The German federal cabinet has announced that it has approved the government draft for the 2027 federal budget and the financial plan up to 2030, with the government stating that the budget combines investments, structural reforms and consolidation measures.
The agreed consolidation measures include cuts to financial aid provided through the Climate and Transformation Fund (KTF), alongside stronger actions. Financial aid under the core federal budget is also set to be reduced. In addition, the government announced that from 2027 not all revenues generated from the EU Emissions Trading System (EU ETS) and the national emissions trading system will continue to be allocated to the Climate and Transformation Fund. Around €2.7 billion of these revenues will instead be transferred to the federal budget.
WV Stahl warns over impact on industrial competitiveness
The German Steel Federation (WV Stahl) has expressed concern after the German Federal Cabinet approved the draft 2027 federal budget, warning that planned cuts to the Climate and Transformation Fund (KTF) could undermine industrial competitiveness and the country’s climate transition.
Commenting on the draft budget, WV Stahl CEO Kerstin Maria Rippel said the proposed reallocation of EU ETS revenues is a warning sign for German industry. She stated that the consolidation of the KTF should not result in the reversal of recently introduced energy price relief measures, arguing instead that revenues generated through emissions trading by industrial companies should be fully reinvested in industry to strengthen competitiveness and support the transition to climate neutrality.

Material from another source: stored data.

α-cristobalite SiO2(101) with 2.4 OSiMe3 and 2.4 OH per nm², etch step (*O)Si(CH3)3 + SF4(g) → (*O)SiF(CH3)2 + CH3(SF3)(g) (SF4 replacing CH3), 1.63 nm² cell
functional: rev-vdW-DF2//r2SCAN+rVV10
remark: r2SCAN+rVV10 missed its lab check on barriers; a lower path may exist
activation energy Ea, referenced to the adsorbed state: 1.98 eV
transition-state energy relative to the separated reactants: 1.75 eV
transition-state energy relative to the adsorbed products: 4.16 eV
overall energy barrier, desorption included (largest energy rise from any state to any later state): 1.98 eV

gaseous CaI2, name: calcium diiodide
functional: ωB97X-D3(BJ)
ω_1 (harmonic, 4 modes in ascending order): 31 1/cm
ω_2 (harmonic, 4 modes in ascending order): 38 1/cm
ω_3 (harmonic, 4 modes in ascending order): 136 1/cm
ω_4 (harmonic, 4 modes in ascending order): 345 1/cm

cubic boron monoarsenide, H_As, neutral charge state, relaxed off-site H configuration
functional: r2SCAN + T-matrix and Boltzmann transport
remark: this method missed its lab check
300 K lattice thermal conductivity at a defect density of 1E17 cm-3: 1400 W m-1 K-1
phonon heat conductivity for 1 × 10¹⁸ defects per cubic centimetre at 300 K: 1080 W m-1 K-1
phonon contribution to the thermal conductivity at 300 K with 1 × 10¹⁹ defects per cm³: 386 W m-1 K-1
lattice thermal conductivity (LTC) with 1 × 10^20 defects/cm^3 at T = 300 K: 101 W m-1 K-1

CHOH* → COH* + H* on Mo(110)
functional: RPBE//rev-vdW-DF2
remark: not checked against measurements
reaction energy relative to isolated adsorbed species, without coadsorbate interactions: -0.87 eV

α-Al2O3 (0001) (hydroxylated, bridging OH: 15.3 nm⁻²), Si atom (bonded to 2 Cl, and to O of the surface) of intact adsorbed SiCl2, 0.73 nm⁻² coverage
functional: HSE06 ΔSCF on r2SCAN+rVV10 geometries
remark: its lab check passed, but had no case like this
Si 2p3/2 BE (vs. E_vac of the adsorbate-free surface, one-point calibration to experiment): 105.96 eV

underdense amorphous InGaZnO4 of density 5.24 g/cm³, Zn atom (bonded to 4 O; 3.16 Å from the defect) at an O vacancy holding one H (charge -1; as H on metal; the missing O was bonded to 1 In, 1 Ga and 1 Zn; nearest metals Ga at 1.8 Å, Zn at 2.1 Å, In at 2.3 Å, Zn at 2.9 Å and Zn at 3.2 Å)
functional: LAK on r2SCAN geometries
remark: such values missed their lab check; a learned potential made the glass; it may ionize in a larger cell; metals trap two of the electrons, and in HSE06 such forms are almost never as stable as charge +1
nuclear quadrupole coupling constant C_Q of ⁶⁷Zn: 20.7 MHz

CuAl (C2/m), Cu_i, unit cell angle β = 125°
functional: RPBE + transition-state theory with r2SCAN vibrations
remark: the same calculation in r2SCAN missed its lab check on diffusion in compounds; the path runs obliquely to this direction
lg D of the migrating defect in the [001] direction (c axis), D in cm² s⁻¹, 300 °C: -13.2

otherwise H-covered Si(001)-2×1, band of the twist of SiH2 bonded to C and Ge (mixed with the rock of CH3 bonded to Si; one mode per cell) at the reacting site after the step SiH3CH3(g) → SiH2CH3* + H* (at the two atoms of one dimer (bare Ge and bare Ge)), 2.4 nm² cell
functional: PBEsol
remark: the product may have lower forms
harmonic vibrational frequency: 576 1/cm

Si3Ge in the P-4m2 structure with 1.04% substitution of Si by Al (3.8×10²⁰ cm⁻³), ordered alloy, periodic array of neutral dopants, site beside 2 Si and 2 Ge, at the undoped r2SCAN lattice, site symmetry mm2, no spin-orbit coupling
functional: r²SCAN
remark: not checked against measurements; another form is close in energy, and other methods may prefer it
rigid-band EV − EF of the undoped host at the same hole density: 0.187 eV
rigid-band DOS at EF of the host at the same p-type carrier concentration: 3.4e+21 per eV per cm³

formation of Mo(N(CH3)2)3(SiH3) and HN(CH3)2 from Mo(N(CH3)2)4 and SiH4 in the gas phase
functional: ωB97M-V//ωB97X-D3(BJ)
remark: not checked against measurements; a ground state's spin is unsure
ΔHr(T = 298 K): 57.5 kJ/mol
Gibbs free energy of reaction at 100 °C and 1 bar: 32.7 kJ/mol
Gibbs free energy of reaction at 200 °C and 1 bar: 26.2 kJ/mol
Gibbs free energy of reaction at 300 °C and 1 bar: 19.7 kJ/mol
Gibbs free energy of reaction at 400 °C and 1 bar: 13.2 kJ/mol

rutile phase of TiO2, (001)-oriented film, in-plane lattice constants fixed to those of RhO2, space group P42/mnm
functional: r2SCAN+rVV10
remark: not checked against measurements
mean titanium–ligand distance: 1.938 Å
d_min of Ti bonds: 1.922 Å
effective number of neighbours coordinating titanium: 6
maximum displacement d_max of Ti from its ideal site: 0.00 Å
maximum displacement d_max of O from its ideal site: 0.01 Å

nickel monoaluminide (Pm-3m), Mo_Ni
functional: r²SCAN
remark: not checked against measurements
dissolution energy of Mo with elemental bulk Mo and Ni as reference states: 1.94 eV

Federation calls for continued industrial support
The federation warned that, if the reallocation proceeds, key industrial support measures, including subsidies for electricity transmission network charges, electricity price compensation, and the planned industrial electricity price, could be undermined. It said these instruments are essential for maintaining Germany’s industrial competitiveness and should be continued, consolidated and expanded.
WV Stahl reiterated its call for an all-inclusive industrial electricity price of €50/MWh, stating that such a level is necessary to secure industrial investment and support the transition to climate-neutral production.